Among them is the great Ito Jakuchu, who was given to such an odd practice as that seen in two six-fold screens of “Birds, Animals and Flowering Plants.” Perversely, Jakuchu set himself the task of making the whole thing look like a mosaic, an attack so eccentric that only one other work like it exists in the whole history of Japanese art. The effect, however, is very much that of a modernist naif somewhere between early Kandinsky and the Douanier Rousseau--neither of whom ever managed anything more charming than Jakuchu’s sweet and slightly petulant white elephant.

If any more proof of the kinship between Modernism and Japan is required, the viewer is referred to Jakuchu’s black-and-white “Figures, Birds and Flowers” or his dramatic “Eagle.” Eat your heart out, Pierre Bonnard. Blush with your hand caught in the cookie jar, you Artiste Nouveau, you Parisian Abstract Expressionist.

Centuries before we figured it out, the Japanese had realized that art is an expression of life translated into art’s own language, its colors, patterns, shapes and lines. Their results may be overridingly decorative, witty and dramatic but they would be little more than highfalutin illustration were it not for the Japanese artists’ ability to infuse them with poetry.
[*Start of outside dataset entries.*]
r2SCAN+rVV10 predicts that a gain peak (mostly the symmetric Si-H stretch of SiH2 bonded to two Ge) in the infrared difference spectrum (after less before, reacting groups only, field normal to the surface, 20 cm-1 line width) of the step SiH2(g) → SiH2* (at neighbouring atoms of two dimers in one row (bare Ge and bare Ge)) on bare Si(001)-2×1 (A_cell = 2.4 nm²) (remark: the product may have lower forms) has a harmonic wavenumber of 2154 1/cm. HSE06 at r2SCAN's lattice predicts that the Al-Si pair (Al_Si–Si_N) in β-Si₃N₄ (space group #176) (charge +4, Cs symmetry, local vibrational mode: the 2nd highest of 3, mostly of atoms other than the defect's Al, in a phonon gap) (remark: its lab check passed, but had no case like this) has a harmonic wavenumber of 786 1/cm. PBEsol gives the band of the Si-O stretch of OH bonded to Si (mixed with the motion of the slab's own bonds; the higher in wavenumber of 2 such; one mode per cell) at the reacting site before the step O-H* + Si2Cl6 → O-Si(SiCl3)Cl2* + HCl (SiCl3 = trichlorosilyl) on amorphous SiO2 with 4.1 OH per nm² (1.5 nm² cell) (remark: such values missed their lab check in r2SCAN+rVV10; one small patch, and a learned potential made the glass) a harmonic wavenumber of 944 1/cm. RPBE at r2SCAN's lattice gives substitutional C on the O site in baddeleyite-type HfO₂ (charge +3, at a 3-fold site of O, C1 symmetry, local vibrational mode: the highest of 2) (remark: its lab check passed, but had no case like this) a harmonic wavenumber of 1012 1/cm.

* Cu2GeTe3 in Imm2, -0.75% uniaxial strain along [001]: r²SCAN-L density of states within about 0.2 eV of the Fermi energy 0.174 states/eV per atom
* ScHfIr2 in Fm-3m, cubic: AM05+SOC density of states within about 0.2 eV of the Fermi energy 0.761 states/eV per atom, average Fermi velocity 4.600 10⁵ m/s
* Si3C2 in Cm, monoclinic: LDA density of states within about 0.2 eV of the Fermi energy 0.147 states/eV per atom
* AuPbBi in F-43m, cubic, lattice fixed to that of AuSnBi: rev-vdW-DF2 density of states within about 0.2 eV of the Fermi energy 0.384 states/eV per atom, average Fermi velocity 8.470 10⁵ m/s
* AuAsTe4 in C2/m, monoclinic, at a pressure of 6 GPa: r²SCAN+SOC density of states within about 0.2 eV of the Fermi energy 0.426 states/eV per atom
* VW3 in Fm-3m: r2SCAN density of states within about 0.2 eV of the Fermi energy 0.390 states/eV per atom, average Fermi velocity 7.257 10⁵ m/s, intraband plasma frequency ωp (isotropic average) 6.870 eV, direction-averaged ρλ 9.305 10⁻¹⁶ Ω m²
* Ti2NbAu in P4/mmm: r²SCAN+SOC density of states within about 0.2 eV of the Fermi energy 1.034 states/eV per atom, average Fermi velocity 3.291 10⁵ m/s
* TiHfMoSi6 in P2, monoclinic: vdW-DF-cx density of states within about 0.2 eV of the Fermi energy 0.264 states/eV per atom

First-principles data

r2SCAN+D4 run on rhombohedral Al4C3 finished: K0 = 174 GPa; vs measured: bulk modulus = 233 GPa
r2SCAN+rVV10 run on PdBa4 (#10) finished: K0 = 11 GPa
First-principles data

According to TASK on r2SCAN geometries, monoclinic β-Ga2O3 (C2/m) with 2.5% of the Ga atoms replaced by Sb (9.5×10²⁰ cm⁻³) (neutral dopants periodically arranged on Cs sites with 6-fold oxygen coordination, undoped lattice constants from r2SCAN, SOC omitted) (remark: not checked against measurements) has a doped-to-undoped conduction band velocity ratio at the filling level for one electron per dopant, corrected for supercell band folding of 0.94, a fraction of spectral weight remaining in the unfolded conduction band at the one-electron-per-dopant filling level of 87 %, a Sb contribution to the conduction band at the energy reached by filling it with one electron per dopant of 2.2 % and a percentage contribution of the replaced atom to the undoped conduction band, at the level it would fill to if each dopant gave one electron of 1.3 %.
According to ωB97M-V//ωB97X-D3(BJ), the gas-phase dissociation Rh(hfac)(CO)2 → Rh(hfac)(CO) + CO (hfac: hexafluoroacetylacetonato) (remark: not checked against measurements) has a BDE at 0 K of 2.04 eV.
According to RPBE on r2SCAN geometries, Ni diffusion by exchange with a vacancy in tantalum mononitride in P-6m2 (on the N sublattice, in a pair with one N vacancy) (remark: not checked against measurements; may not be converged with the cell's size) has a binding energy of the solute–vacancy pair (positive values mean binding) of 1.04 eV.
At the DD-r2SCAN level, a defect pair of interstitial F and a substitutional W impurity at the In site in IGZO in P2/m (cation-ordered structure, lowest-energy configuration for each charge state) (remark: the supercell may bias an open shell's anisotropy; not checked against measurements) shows a ∂E^f/∂ε_biax, (001) plane, tensile ε > 0, q = +1, EF = VBM of 13 meV/% and a formation energy strain slope, uniaxial tension ∥ [100], q = +1, EF − E_VBM = 0 of -12 meV/%.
PET-OMAD-S (machine-learned potential) run on Cs2ScAlTe4 (C2) finished: compression modulus = 12 GPa
DFT (PBEsol) run on CaPtSiN (P4/nmm, No. 129) finished: compression modulus = 134 GPa
PET-OMAD-S (machine-learned potential) run on SrCu2Si2 (Fmmm, No. 69) finished: compression modulus = 86 GPa
DFT (PBEsol) run on MgCd2HgS2Se2 (Pm) finished: compression modulus = 55 GPa
DFT (PBEsol) run on NbCo2Ni (P4/mmm, No. 123) finished: compression modulus = 249 GPa
DFT (PBEsol) run on TiZn2Sb (P4/mmm) finished: compression modulus = 97 GPa
HSE06 hybrid DFT run on BaCaZn2Sn2 (P-3m1) finished: compression modulus = 40 GPa
PET-OMat-S (machine-learned potential) run on MgCu4Al (F-43m) finished: compression modulus = 110 GPa
DFT (PBEsol) run on Ba4Tl3InSb4 (Cm, No. 8) finished: compression modulus = 31 GPa
DFT (PBEsol) run on TaZr2W2Mo (Amm2, No. 38) finished: compression modulus = 186 GPa
DFT (PBEsol) run on InGaAsBi (I212121, No. 24) finished: compression modulus = 48 GPa
HSE06 hybrid DFT run on YRhIn2 (Cmcm, No. 63) finished: compression modulus = 95 GPa
DFT (PBEsol) run on Ta3CrRu4 (Im-3m) finished: compression modulus = 264 GPa
DFT (PBEsol) run on Ti2TaSn (P4/mmm, No. 123) finished: compression modulus = 139 GPa
DFT (PBEsol) run on K3In2I5 (C2/m, No. 12) finished: compression modulus = 14 GPa
SevenNet-0 (machine-learned potential) run on MgHgZn2Te3Se (Cm) finished: compression modulus = 41 GPa
DFT (PBEsol) run on TaNbCo6 (P4/mmm, No. 123) finished: compression modulus = 268 GPa
DFT (PBEsol) run on AlP3 (R-3m) finished: compression modulus = 80 GPa
DFT (PBEsol) run on LaTiAs2 (R-3m, No. 166) finished: compression modulus = 95 GPa
GAM run on Rb4AuBr3 (Cmmm, No. 65) finished: compression modulus = 13 GPa
PET-OMat-S+D3(BJ) (machine-learned potential) run on CsBeP (P4/nmm, No. 129) finished: compression modulus = 24 GPa
MACE-MPA-0 (machine-learned potential) run on Sc2CSb (P63/mmc, No. 194) finished: compression modulus = 90 GPa
DFT (PBEsol) run on LaYIr2B2N2 (P4mm, No. 99) finished: compression modulus = 211 GPa
PET-OMAD-S (machine-learned potential) run on YSc4InN6 (P-3m1, No. 164) finished: compression modulus = 191 GPa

I can’t write haiku, but anyone who can might render most of these works as pithy verse. An early anonymous “Ginkgo Trees and Fish Trap” suggests something like, “Crabs dance an armored waltz while fog enshrouds them in golden fleece.” Another anonymous 17th-Century screen seems to say, “Spring plum blossoms explode like the last white snowstorm.”

It’s lovely stuff that rhymes on through the delicate color-in-wash scrolls of the Rimpa school, whose flowers exist somewhere between reality and the exquisite artificiality of jade imitations. Sometimes they are as stylish and funny as Suzuki Kiitsu’s cranes, who walk on the shore like ladies from an exclusive club, or as startling as Nagasawa Rosetsu’s tiger, whose smiling earless shrewdness makes him all the more terrifying.

The exhibition is titled “Masterpieces From the Shin’enkan Collection.” Shin’enkan means “House of the faraway heart,” which is what Jakuchu called his studio. With the Price collection here it becomes the house of the nearby heart, which is less poignant but more satisfying. If anything, the ensemble reminds us that art that brings pleasure need not be less profound that pleasure itself.